But assurances about the general election campaign need no reviews or new laws. The gold standard already exists: a caretaker government that undertakes to engage in no sharp practices. In theory, Malta endorses the standard already. So all Abela needs to do is commit to adhere to it. But to get him to commit, he needs to be challenged to do so by the media.
It would not be meaningless. If he breaks that promise, it will haunt him during the election campaign. It would undermine all the noble pledges we can expect about restoring Malta’s reputation. If, however, he does keep that promise, it would enhance the value of every other campaign promise he makes.
But he needs to be asked. Somehow, right now no one is asking.
It’s partly understandable. All eyes are on the demands for heavy lifting needed for substantial reforms and constitutional changes. The likes of Pieter Omtzigt, the Council of Europe’s rapporteur, draws most of the attention when he wags a finger at Owen Bonnici. The institutionalised rot in the police corps, and the sleaze emerging in the assassination-related inquiry and court cases, take up the rest of the attention.
Yet these urgent and time-consuming reforms are distracting us from the urgent and instantaneous commitments the prime minister can give us today.
Let’s begin with conflicts of interest. Does Abela commit to ending the practice of backbench MPs being given roles in the Executive? He doesn’t need to end it overnight. But is he ready to commit to putting a stop to it by the end of this legislature?
Does he agree with the topsy-turvy hierarchy in the civil service? Currently, the top civil servant can also serve under a permanent secretary who serves under him…

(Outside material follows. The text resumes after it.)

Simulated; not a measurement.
{"formula": "BaAg2GeSe3S", "space_group": "Cm", "property": "large polarons", "method": {"name": "r²SCAN+rVV10, by Fröhlich's model and Feynman's solution of it, from the band masses, the Born charges and the vibrations at Γ, with the response to a field in r²SCAN", "program": "dft", "known_error": "In our tests on six simple semiconductors and halides, the electrons' coupling lay within 20% of the value that follows from measurements in five (listed by Devreese, arXiv:cond-mat/0004497) and was half of it in CuCl (whose measured phonon we took from memory), and holes, edges of d or f bands and compounds of Pb, Bi or Po weren't tested."}, "notes": ["Spin–orbit coupling is left out. Where an edge is made of the levels of Se, other than s levels, it can change that carrier's mass severalfold, and the other values change with the mass.", "Masses are in electron masses, at the polar phonons' energy from each band edge, and α is the Fröhlich coupling. The model leaves out short-range forces, which can trap a carrier whatever its α.", "Here k is in the reciprocal vectors of the cell that is given.", "The remaining notes are on the crystal's structure and ground state.", "r²SCAN+rVV10 puts Cu's and Ag's filled d levels too high, so such a compound's gap is typically 0.6 to 1.1 eV too narrow, and can close."], "caution": "Some of these results are doubtful; see the notes after them.", "structure": {"cell": {"a": 8.206, "b": 10.021, "c": 6.418, "beta": 129.36}, "sites": [["Ag", "4b", 0, 0.2429, 0], ["Ba", "2a", 0.4862, 0, 0.4913], ["Ge", "2a", 0.9934, 0, 0.5122], ["Se", "2a", 0.6395, 0, 0.115], ["Se", "4b", 0.1517, 0.1939, 0.5046], ["S", "2a", 0.0217, 0, 0.8799]], "relaxed_in": "r²SCAN+rVV10", "starting_structure": "a calculated one from the Open Quantum Materials Database"}, "values": {"electron_frohlich_coupling": null, "electron_polaron_binding_meV": null, "electron_polaron_mass_m_e": null, "hole_frohlich_coupling": null, "hole_polaron_binding_meV": null, "hole_polaron_mass_m_e": null, "mean_longitudinal_polar_phonon_meV": null}, "ground_state": {"method": "r²SCAN+rVV10", "program": "dft", "energy_above_hull_meV_per_atom": 8, "magnetic_order": "none"}, "notes_on_the_results": {"notes": ["A vibration at Γ is too near zero to tell whether the crystal would distort. It lies at 19i cm⁻¹, and its kinetic energy is 99% Ag.", "ε∞ is 6.90. What follows is for the undistorted crystal, and leaves out any vibration that stays imaginary with the long wave's own field. By the others, 1/ε∞ − 1/ε₀, as a mean over directions, is 0.0549. The longitudinal polar modes that screen most lie between 14 and 36 meV. Of all this, only ε∞ counts as a value.", "Electrons, at Γ: the conductivity mass is 0.18, and α uses ⟨√m⟩² = 0.18. Summed over the polar modes, α is 0.61, and with a mean phonon of 21 meV the length √(ħ/2mω) is 31.2 Å. The polaron is bound by 13.2 meV, and its mass is 0.20. None of these numbers for the electrons counts as a value, since the crystal may distort.", "Holes, at the zone-boundary point k = (1, 0, −0.5): the conductivity mass is 0.45, and α uses ⟨√m⟩² = 0.46. Summed over the polar modes, α is 0.98, and with a mean phonon of 21 meV the length √(ħ/2mω) is 19.6 Å. The polaron is bound by 21.2 meV, and its mass is 0.54. None of these numbers for the holes counts as a value, since the crystal may distort.", "With so narrow a calculated gap, ε∞ and a light band's mass can be far off, and the polarons' values with them."]}, "run_times": {"this_property": ["r²SCAN+rVV10 finite-difference Γ-point phonons with their ground state, 2 runs (8 atoms): 88 s (5×5×5 k-mesh) and 3.8 min (432 k-points) on 16 vCPUs (AMD EPYC).", "r²SCAN DFPT permittivity and Born charges with their ground state (8 atoms, 5×5×5 k-mesh, 7×7×7 k-mesh for the density and further k-points of its own for the field's response): 1.9 min on 16 vCPUs (Intel Xeon).", "r²SCAN+rVV10 single point with band energies, 2 runs (8 atoms, 5×5×5 k-mesh, bands at 105 k-points): 11 to 14 s each on 16 vCPUs (AMD EPYC).", "Together these used 2.0 vCPU-hours."]}}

Let’s go on to accountability. Does Abela guarantee that this year the ministerial declarations of income and assets will all be filed on time? Will they all conform to the same rules – unlike some previous years when, depending on what was more convenient, one minister included his wife’s income and another didn’t?
Does Abela commit to investigating why Konrad Mizzi’s ministerial direct orders were published so late (if all of them even were), breaking the law?
Will we be given a report of Sai Mizzi’s work to date – and when? This can’t be difficult if her work is already being accounted for.
Next, some questions about transparency. Does the prime minister commit to punishing any minister, public official or civil servant who does not use government servers and email for government-related work?
Will Freedom of Information requests be treated seriously? The Muscat government treated them evasively. Any information divulged was the exception rather than the rule. Should we look forward to further routine denials on the basis of ‘commercial sensitivity’? There’s plenty to indicate that was a euphemism for, ‘How I raid the public coffers is a proprietary professional secret and none of your business’.
And let’s just end, for now, on freedom of expression. Will the Department of Information respect the law and include all media organisations when issuing statements?
Does Abela, as Labour leader, commit not to use partisan online armies for cyberbullying and doxing (giving out the personal information of a target)?
None of these questions requires anything more than a promise and, sometimes, a deadline. They require no thought, only political decency. They ask if Abela is ready to follow the minimum standard practices of governments committed to accountability, transparency, separation of powers and freedom of expression. No institutional reform is required; only reform of behaviour.
The questions ask for the information we need to make an informed choice at the next, probably imminent, general election. If we don’t have the self-respect to insist we deserve the answers, we need not wonder why we’re given scant respect by our politicians.